He served out his three-year bond at the National Environment Agency (NEA) while volunteering with the Indonesian community here.

Eventually he became chairman of the Indonesian Associations' Forum. His decision to join politics was spurred on by his experience in teaching Indonesian domestic helpers at the Sekolah Indonesia Singapura (Singapore Indonesian School). That was when he first learnt of their plight.

"Coming mostly from small villages, many times they feel unprepared and depressed living in a big city with many unfamiliar appliances. In many cases, the recruitment agencies falsify their names, addresses, and even ages to satisfy the regulations," he claimed.

Some may become depressed trying to adapt to big city life, leading to conflict between worker and employer, he added.
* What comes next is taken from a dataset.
Computed values

We ran LDA on r2SCAN+rVV10 geometries on a freestanding HfO₂ membrane with (110) faces and 8 cation layers, derived from the polar oIII polymorph (Pca2_1) (polar axis c, with 2 × (O replaced by 2 F) on each face per 36 Å² cell) (remark: not checked against measurements) and found that its γ_surf (mean of both faces, relative to the crystal and free HF and H2O at 0 K) is -0.38 J/m², its energy with respect to the bulk monoclinic (P21/c) phase and isolated HF and H₂O molecules at 0 K is -58.9 meV per cation, its polymorph energy of the bulk from which the slab was cut, measured from the monoclinic (P21/c) bulk is 48.6 meV per cation, its total-energy change per oxygen atom of the bare film replaced by 2 F, with uptake of HF and release of H₂O (exothermic if negative) is -2.562 eV and its abs. face-to-face vacuum-level offset is 0.01 eV. When a freestanding (100)-oriented monoclinic ZrO₂ (P21/c) thin film with a thickness of 6 cation layers (at -1.5% biaxial strain, bare) is calculated with one-shot HSE06 on r2SCAN+rVV10 orbitals and geometries (remark: not checked against measurements), the γ_surf (mean of both faces, relative to the equally strained crystal) is 1.67 J/m², the energy difference ΔE relative to the undeformed monoclinic (P21/c) bulk crystal is 485.0 meV per cation and the E_bulk(parent crystal, same strain) − E_bulk(monoclinic P21/c, unstrained) is 17.5 meV per cation. We ran r2SCAN+rVV10//rev-vdW-DF2 on WSi₂(001) (#139) (outer planes as cut: W/Si/Si/W at depths of 0.0/1.3/2.6/3.9 Å, axes: 3.2 × 3.2 × 7.9 Å) (remark: not checked against measurements) and found that its γ_surf (at mid-range chemical potentials) is 5.09 J/m². When a freestanding (011)-oriented monoclinic Hf₀.₅Zr₀.₅O₂ (P21/c) thin film with a thickness of 8 cation layers (Hf and Zr in alternate planes, at +3% biaxial strain, bare) is calculated with HSE06 on r2SCAN+rVV10 geometries (remark: not checked against measurements), the γ_surf (mean of both faces, relative to the equally strained crystal) is 1.41 J/m², the energy difference ΔE relative to the undeformed monoclinic (P21/c) bulk crystal is 489.3 meV per cation, the E_bulk(parent crystal, same strain) − E_bulk(monoclinic P21/c, unstrained) is 52.0 meV per cation and the abs. face-to-face vacuum-level offset is 0.06 eV.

Mr Yoga wants to better monitor the performance of Indonesia's BNP2TKI, the Indonesian government agency responsible for training and placing migrant workers overseas.

"I hope to make this one of my priorities so that Singaporeans can have better domestic helpers and Indonesian domestic helpers can adjust better here," he said.
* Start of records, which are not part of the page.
| Crystal | Symmetry | Functional | Remark | Enthalpy of formation [eV per atom] |
|---|---|---|---|---|
| InPb2BiO6 | Fm-3m | SevenNet-l3i5 (machine-learned potential) | - | -1.01 |
| rhombohedral ordered Sn1.5Ge1.5N4 | R3 | revPBE+D3(BJ) | - | 0.15 |
| tetragonal LaVZn2 | P4/mmm | PET-OMat-S (machine-learned potential) | not the ground state | 0.05 |
| orthorhombic LiO5TiW | Amm2 | DFT (PBE) | doubtful: it includes the strain energy of another functional's geometry | -2.41 |
| GeBi3InSe7 | P3m1 | r²SCAN+rVV10 | - | -0.44 |
| monoclinic BrCu2N | C2 | DFT (PBE) | doubtful: it includes the strain energy of another functional's geometry | 0.49 |
| monoclinic HgMg3S3Te | Cm | DFT (PBEsol) | - | -1.00 |
| hexagonal PbTaTe3 | P63/mmc | PET-OMat-S (machine-learned potential) | - | -0.10 |
| orthorhombic GeSiV | F222 | PET-OMat-S (machine-learned potential) | - | -0.28 |
| monoclinic Mg6S2SeTe3 | Cm | BLYP | doubtful: it includes the strain energy of another functional's geometry | -1.26 |
| tetragonal Ca2Cl2Cu3O4 | I4/mmm | DFT-LDA | - | -1.72 |
| hexagonal ordered Cd0.5Zn0.5Te | P63mc | PET-OMat-S (machine-learned potential) | - | -0.45 |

He also aims to deal with the extortion of Indonesian migrant workers by "airport officials, custom, immigration, even travel agencies" on their return journey, and raise funds for the upgrading of Indonesian students overseas.

Mr Yoga came to Singapore in 2004 for a better education.

"Many Singaporeans go overseas and get the best education, and they come home and work and contribute to their society. I wish to do the same for mine," said the NEA public officer who plans to leave his job in July to focus on his campaign. "Being familiar with Singapore's system, I will be able to bridge both countries' interests more efficiently."

He is slated to run for a seat representing the overseas constituency, and South and Central Jakarta. His campaign will run online and in his country's capital where he will focus on issues such as good governance, a clean Parliament and better rule of law.

According to the Indonesian Embassy, there are about 200,000 Indonesians here, 120,000 of whom are domestic helpers. Around 18,000 Indonesians here voted in the last election in 2009, Mr Yoga said.

He admires the "clean and efficient" political system here which has helped the Republic to achieve a high level of development.

Things are different in Indonesia. "There is this entrenched perception among Indonesians that politics is dirty," Mr Yoga said. "But if nobody wants to step up and kick-start change, then naturally no change will occur."